* Document segment:
The Eccles Centre for American Studies regularly organises and supports conferences, seminars, lectures and other events on North American and transatlantic themes, often in partnership with other institutions and organisations.


Kate Bornstein in Conversation

When Tuesday 9 February, 18.30
Where British Library Terrace Restaurant

American author, playwright, activist and performing artist Kate Bornstein is an unique and revolutionary voice in the ever-growing discussions around trans visibility, LGBTQ rights, non-binary identities and 'gender outlaws'. In this live conversation, with journalist and transgender campaigner Paris Lees, Bornstein talked about her life, work and personal brand of politics.

* Exercise instructions: According to the text on Eccles Centre events, where at the British Library was the Kate Bornstein conversation listed to take place?

* Data section:

First-principles data

crystal	symmetry	case	functional	remark	result
clean Si(001)-2×1, with one Sn atom in the nearest like top site that isn't bonded to the site	-	reaction PH3(g) → PH2* + H* (dissociative adsorption) at the two atoms of one dimer (bare Si and bare Si), 2.36 nm² cell	r2SCAN+rVV10	the adsorbed state is at another site	ΔZPE‡ (transition state minus adsorbed state) -0.09 eV; zero-point correction to E_ads before reaction 0.09 eV
H2S on the bare ZrN(100) surface	-	molecularly adsorbed at 0.73 per nm²	RPBE	the program warned about an electronic state; at best metastable, as a reacted form is lower in r2SCAN+rVV10	minimum S-Zr distance between adsorbate S and surface Zr 2.99 Å
aqueous [In(C10H8N2)(H2O)4]³⁺ ion	-	octahedral, singlet, ligand bound by 2 ring N; ligand, in any protonation state: 2,2′-bipyridine	B3LYP-D4/C-PCM with no outer waters	-	distance from the most positive H to its bonded O atom 0.974 Å; vibrational ZPE 683.8 kJ/mol; indium coordination number (CN) 6
bare Cu(111)	-	reaction [C4H9O3P]H* + HfCp(NMe2)3 → [C4H9O3P]Hf(C5H5)(NMe2)2* + HNMe2 (HfCp(NMe2)3 = (cyclopentadienyl)tris(dimethylamido)hafnium) at a full inhibitor layer of butylphosphonic acid (bound by BuPO3H2 → PC4H10O3* + ½ H2; 5.4 per nm²), less one molecule per cell,, 1.48 nm² cell	r2SCAN+rVV10	not checked against measurements; the reference layer relaxed to a lower form; the separated products may be too high	reaction energy from the separated reactants to the separated products 0.92 eV
CH3 adsorption on Si-terminated MnP-type RhSi(011), axes ordered b < a < c	-	-	r2SCAN+rVV10//rev-vdW-DF2	the same calculation in rev-vdW-DF2 missed its lab check on binding energies	harmonic free energy of adsorption at 10 Pa and 200 °C -1.37 eV; harmonic free energy of adsorption at 10 Pa and 300 °C -1.14 eV; harmonic free energy of adsorption at 10 Pa and 400 °C -0.91 eV
bare α-Al2O3 (0001) substrate	-	intact adsorbed ClF3, surface coverage 0.73 nm⁻²	r2SCAN on r2SCAN+rVV10 geometries	at best metastable, as a reacted form is lower	change in vacuum level on adsorption (after minus before) -0.35 eV
the gas-phase dissociation GaHMe2⁻ → GaMe2⁻ + H	-	-	ωB97M-V//ωB97X-D3(BJ)	not checked against measurements; the ion is at best metastable	dissociation energy at 0 K 2.34 eV
InGaZnO4 quenched into the amorphous state at 3 K ps⁻¹	-	O atom (bonded to 1 In, 1 Ga and 1 Zn; 2.49 Å from the defect) at an O vacancy (charge +2; the missing O was bonded to 1 In, 1 Ga and 2 Zn; nearest metals Zn at 2.2 Å, In at 2.5 Å, Ga at 2.7 Å, Zn at 3.0 Å and In at 3.5 Å)	HSE06 on r2SCAN geometries	such values missed their lab check; a learned potential made the glass; includes a lasting rearrangement of the glass	¹⁷O quadrupolar coupling constant C_Q 5.58 MHz
gaseous Zr(vinyl)(NMe2)3	-	-	PBE0-D3(BJ)	-	total dipole moment 1.63 D; HOMO level -6.03 eV; computed HOMO–LUMO gap 5.58 eV; zero-point vibrational correction 746.9 kJ/mol; S°_298 594 J/(mol K); wavenumber of the strongest IR-active mode in the harmonic approximation 2968 cm⁻¹
tungsten mononitride (WN)	Pm-3m	Co solute, Δμi ≤ 0 and vacancy E_f ≥ 0 as the only bounds on the rich limits, no limits from other compounds	DFT-r2SCAN	not checked against measurements; this route is in doubt	equilibrium interstitial diffusion activation energy Q in the W-rich limit, measured from its lowest-energy site 5.86 eV; equilibrium interstitial diffusion activation energy Q in the N-rich limit, measured from its lowest-energy site 5.86 eV
B-tantalum pentoxide	-	aluminum on the tantalum site	r2SCAN with HSE06 band edges	such peaks were too low in GaN	peak emission energy Eem for electron capture at charge -1 (if radiative) 1.68 eV
a-InZnO (In:Zn = 1:2)	-	Zn atom (neighbours O at 1.95, 2.03, 2.04 and 2.49 Å; H at 1.69 Å; nearest metal In at 2.89 Å; 1.69 Å from the defect) at interstitial H (charge -1; as H on metal; nearest metals Zn at 1.7 Å, Zn at 1.8 Å, In at 2.1 Å, Zn at 3.1 Å and Zn at 3.7 Å)	LAK on r2SCAN geometries	such values missed their lab check; a learned potential made the glass; usually not the lowest form at this charge	⁶⁷Zn quadrupole coupling C_Q (eQV_zz/h) 19.3 MHz; ηQ 0.36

Simulation summary

We ran r2SCAN on Sc3GeN2 [P63/mmc] and found that its average volume per atom is 14.0 A^3/atom.

When Sc3Se4 [Cmmm] is calculated with r2SCAN, the average volume per atom is 22.8 A^3/atom.

We ran r2SCAN on SrY2Zr6N9 [R-3m] and found that its surface energy of the most stable facet and termination is 1.34 J m⁻² and its work function of the most stable termination of the lowest-energy surface is 3.08 eV.

We ran r2SCAN+U on Sr16CuCo7Mo8O48 [P-1] and found that its magnetic moment is 0.03 μB per atom.

When ThZr2O6 [P-1] is calculated with r2SCAN, the average volume per atom is 12.8 A^3/atom.

We ran r2SCAN+U on YBi7W2Te2O24 [P1] and found that its first-stage gravimetric O2 release capacity is 0.2 %.

When ordered Sn0.5Ge0.5Se [Pmc21] is calculated with HSE06, the theoretical E_gap is 1.08 eV.

We ran r2SCAN on RbSm2CuS4 [Cmcm] and found that its ion-clamped dielectric constant (r²SCAN) is 5.95.

We ran r2SCAN on Ti3C2O [P63/mmc] and found that its ρ is 5.01 g/cm³, its cohesion energy is 6.98 eV atom⁻¹ and its DOS at the Fermi level is 0.287 per eV per atom.

We ran r2SCAN on a neutral Ca vacancy in CaRh2B2 [Fddd] and found that its net moment change per monovacancy (ΔM_vac) is 0.00 μ_B.

When Na7CuGa8Si16O48 [C2] is calculated with r2SCAN, the formation energy from the elements is -2.64 eV atom⁻¹.

We ran r2SCANh on Cu14Hg6CdIn13BS35 [P1] and found that its ρ is 5.30 g/cm³.

We ran r2SCAN on the (10-11) CaCu5-type YCo5 surface and found that its surface energy is 2.14 J m⁻².

We ran r2SCAN on Tl2GeO3 [P21/c] and found that its shear modulus G is 13 GPa and its modulus of elasticity is 32 GPa.

When BiSn2Te4 [R-3m] is calculated with r2SCAN+rVV10, the shear modulus G is 13 GPa and the modulus of elasticity is 35 GPa.

We ran r2SCAN+rVV10 on Zr15Ag2Hg2Sb [R-3c] and found that its ρ is 8.19 g/cm³, its energy above the lowest-energy combination of other phases is 30 meV/atom, its cohesion energy is 5.23 eV atom⁻¹ and its DOS at the Fermi level is 0.60 per eV per atom.

We ran r2SCAN on Sr2Zr5N8 [Cm] and found that its magnetic moment is 0.00 μB per atom.

We ran derived from HSE06, and from the study of a defect (r2SCAN, against HSE06's band edges) on As on Si's site in CdZnSi2P4 [I-4] and found that its ionised-donor formation energy ΔEf at the CB minimum is 2.22 eV.

When Zr(TeO3)2 [P21] is calculated with HSE06, the theoretical E_gap is 5.25 eV.

We ran r2SCAN on BiNbO5 [Cc] and found that its bulk modulus B0 is 108 GPa.

We ran r2SCAN on MgHf5N6 [C2/m] and found that its shear modulus G is 180 GPa and its modulus of elasticity is 440 GPa.

We ran r2SCAN on CeAg2O3 [C2/m] and found that its ρ is 6.40 g/cm³, its energy above the lowest-energy combination of other phases is 112 meV/atom and its cohesion energy is 4.86 eV atom⁻¹.

We ran r2SCAN on Y5Ru3 [P63/mcm] (remark: the magnetic order is undecided) and found that its magnetic moment is 0.04 μB per atom.

We ran DD-RSH-CAM with spin-orbit coupling on MgZn2O3 [Cmc21] and found that its theoretical E_gap is 5.15 eV. In experiments on MgZn2O3 (alloy, P63mc), the band gap is 3.99 eV (film, optical transmission).

We ran r2SCAN on L10 NiPt and found that its maximum atomic magnetic moment μ_max is 0.98 μ_B, its Js is 0.57 T, its absolute spin polarisation at the Fermi level is 61 % and its energetic preference for ferromagnetism over the lowest-lying alternative ordering is 36 meV per magnetic atom. When Ni0.5Pt0.5 (alloy, Fm-3m) is measured, the ordered moment is 0.28 μB (for Ni, magnetic diffuse neutron scattering) and the saturation moment per atom is 0.22 μB (average moment per atom).

We ran HSE06 on cubic In2O3 and found that its theoretical E_gap is 2.63 eV. When it is measured, the band gap is 2.6 eV (298 K, indirect).

When rock-salt PbSe is calculated with r2SCAN+rVV10, the shear modulus G is 31 GPa and the modulus of elasticity is 77 GPa. In the lab, PbSe (Fm-3m) shows a shear modulus of 25.9 GPa (clausthalite) and a Young's modulus of 65.2 GPa (300 K, ultrasonic pulse-echo).

When SmBN2 [R-3c] is calculated with r2SCAN (remark: 4f moments left out), the magnetic moment is 0.00 μB per atom.

We ran r2SCAN on NaSr2Y2Os6Si6 [I4/mmm] and found that its ρ is 7.99 g/cm³, its energy above the lowest-energy combination of other phases is 86 meV/atom, its cohesion energy is 5.82 eV atom⁻¹ and its DOS at the Fermi level is 0.61 per eV per atom.

We ran PBEsol ΔSCF, scaled to measurement on NaGdCl4 [P-1] and found that its estimated energy of the first Ce³⁺ 4f–5d absorption band is 3.68 eV.

When BaLa2Cu2N3 [I4/mmm] is calculated with r2SCAN, the magnetic moment is 0.00 μB per atom.

We ran HSEsol on Zn2Al2Se5 [C2] and found that its magnetic moment is 0.00 μB per atom.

Simulation summary

the study of a defect (r²SCAN+rVV10, against HSE06's band edges) predicts that a H interstitial defect (H_{i}) in mercury beryllium telluride (HgBe4Te5) (I-4m2, #119) has an E_f(defect) at EF = (EV + EC)/2 for the most favorable chemical potentials of 1.71 eV.
r²SCAN+rVV10 predicts that strontium beryllium antimonide (Sr2BeSb2) (Pnma, #62) has a ΔHf of -0.91 eV per atom.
Computed values

Crystal & Space group & Theory & Remark & Calculated bandgap energy [eV] \\
\hline
hexagonal Ir6VNb & P-6m2, no. 187 & DFT-r2SCAN & - & 0.00 \\
monoclinic Nd4N2S3 & C2/m, no. 12 & DFT-HSE06 & 4f levels left out & 2.06 \\
K4LiCu3F12 & Im-3m & DFT-r2SCAN & - & 0.23 \\
KC6OF5·2H2O & C2/c & DFT-HSE06 & - & 3.74 \\
monoclinic Be2ZnNa2O4 & C2/m, no. 12 & DFT-HSE06 & - & 4.20 \\
monoclinic C6H6AgN3O4 & P2_1/c, no. 14 & DFT-HSE06 & - & 4.88 \\
monoclinic WVZn2O6 & P2_1/c, no. 14 & DFT-HSE06 & - & 1.12 \\
orthorhombic Rh2Ga4In12O15 & Pmn2_1, no. 31 & DFT-HSE06 & - & 2.39 \\
monoclinic ThCrSrN4 & P2_1/m, no. 11 & DFT-r2SCAN & - & 1.96 \\
Na2CaTeS4 & Imma & DFT-HSE06 & - & 1.14 \\
triclinic AlCsAs2O7 & P-1, no. 2 & DFT-HSE06 & - & 5.43 \\
BiCd2PaO6 & R3 & DFT-HSE06 & - & 3.65 \\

Calculated properties

When ScRuNiSi2 [I-4m2] is calculated with LDA, the computed band gap is 0.00 eV.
Calculated properties

With Boltzmann transport with scattering in proportion to the density of states (r2SCAN's bands fitted to HSE06's, with spin-orbit coupling), we obtain for tetragonal Cs2CaH4 (space group I4/mmm) (temperature: 600, bands: hse06, doping: 20) a Seebeck coefficient α with DOS-proportional scattering at an n-type carrier density of 10²⁰ cm⁻³ and 600 K of -238 uV/K and a thermoelectric power for 10²⁰ holes/cm³ at 600 K in the DOS scattering model of 282 uV/K.
Calculations on orthorhombic NaCdSb (space group Pnma) (temperature: 600, doping: 20) with scattering in proportion to the density of states in r2SCAN with spin-orbit coupling yield a Seebeck coefficient α with DOS-proportional scattering at an n-type carrier density of 10²⁰ cm⁻³ and 600 K of -40 uV/K and a thermoelectric power for 10²⁰ holes/cm³ at 600 K in the DOS scattering model of 101 uV/K.
With scattering in proportion to the density of states in r2SCAN with spin-orbit coupling, we obtain for trigonal SrMg3Sb2H2 (space group P-3m1) (temperature: 600, doping: 20) a Seebeck coefficient α with DOS-proportional scattering at an n-type carrier density of 10²⁰ cm⁻³ and 600 K of -80 uV/K and a thermoelectric power for 10²⁰ holes/cm³ at 600 K in the DOS scattering model of 104 uV/K.
Calculations on ZrCl4 (space group Cmmm) (temperature: 600, bands: hse06, doping: 20) with Boltzmann transport with scattering in proportion to the density of states (r2SCAN's bands fitted to HSE06's, with spin-orbit coupling) yield a Seebeck coefficient α with DOS-proportional scattering at an n-type carrier density of 10²⁰ cm⁻³ and 600 K of -328 uV/K and a thermoelectric power for 10²⁰ holes/cm³ at 600 K in the DOS scattering model of 334 uV/K.
With scattering in proportion to the density of states in r2SCAN with spin-orbit coupling, we obtain for alpha-GaGeTe (temperature: 600, doping: 20) a Seebeck coefficient α with DOS-proportional scattering at an n-type carrier density of 10²⁰ cm⁻³ and 600 K of -143 uV/K and a thermoelectric power for 10²⁰ holes/cm³ at 600 K in the DOS scattering model of 44 uV/K.
Calculations on hexagonal PbTe (space group P63/mmc) (temperature: 600, bands: hse06, doping: 20) with Boltzmann transport with scattering in proportion to the density of states (r2SCAN's bands fitted to HSE06's, with spin-orbit coupling) yield a Seebeck coefficient α with DOS-proportional scattering at an n-type carrier density of 10²⁰ cm⁻³ and 600 K of 16 uV/K and a thermoelectric power for 10²⁰ holes/cm³ at 600 K in the DOS scattering model of -69 uV/K.
With Boltzmann transport with scattering in proportion to the density of states (r2SCAN's bands fitted to HSE06's, with spin-orbit coupling), we obtain for tetragonal LiH (space group P42/mnm) (temperature: 600, bands: hse06, doping: 20) a Seebeck coefficient α with DOS-proportional scattering at an n-type carrier density of 10²⁰ cm⁻³ and 600 K of -87 uV/K and a thermoelectric power for 10²⁰ holes/cm³ at 600 K in the DOS scattering model of 236 uV/K.
Calculations on SnSeS (space group P21/m) (temperature: 600, doping: 20) with scattering in proportion to the density of states in r2SCAN with spin-orbit coupling yield a Seebeck coefficient α with DOS-proportional scattering at an n-type carrier density of 10²⁰ cm⁻³ and 600 K of -190 uV/K and a thermoelectric power for 10²⁰ holes/cm³ at 600 K in the DOS scattering model of 139 uV/K.
With scattering in proportion to the density of states in r2SCAN with spin-orbit coupling, we obtain for rhombohedral ZnUO4 (space group R-3m) (temperature: 600, doping: 20) a Seebeck coefficient α with DOS-proportional scattering at an n-type carrier density of 10²⁰ cm⁻³ and 600 K of -525 uV/K and a thermoelectric power for 10²⁰ holes/cm³ at 600 K in the DOS scattering model of 494 uV/K.
With scattering in proportion to the density of states in r2SCAN with spin-orbit coupling, we obtain for tetragonal SmH3 (space group I4/mmm) (temperature: 600, doping: 20) a Seebeck coefficient α with DOS-proportional scattering at an n-type carrier density of 10²⁰ cm⁻³ and 600 K of -128 uV/K and a thermoelectric power for 10²⁰ holes/cm³ at 600 K in the DOS scattering model of 138 uV/K.
Calculations on rhombohedral Y2SiCl2 (space group R-3m) (temperature: 600, doping: 20) with scattering in proportion to the density of states in r2SCAN with spin-orbit coupling yield a Seebeck coefficient α with DOS-proportional scattering at an n-type carrier density of 10²⁰ cm⁻³ and 600 K of -219 uV/K and a thermoelectric power for 10²⁰ holes/cm³ at 600 K in the DOS scattering model of 224 uV/K.
Calculations on rhombohedral As2TeSe2 (space group R-3m) (temperature: 600, doping: 20) with scattering in proportion to the density of states in r2SCAN with spin-orbit coupling yield a Seebeck coefficient α with DOS-proportional scattering at an n-type carrier density of 10²⁰ cm⁻³ and 600 K of -29 uV/K and a thermoelectric power for 10²⁰ holes/cm³ at 600 K in the DOS scattering model of 80 uV/K.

* Response area: In the Terrace Restaurant.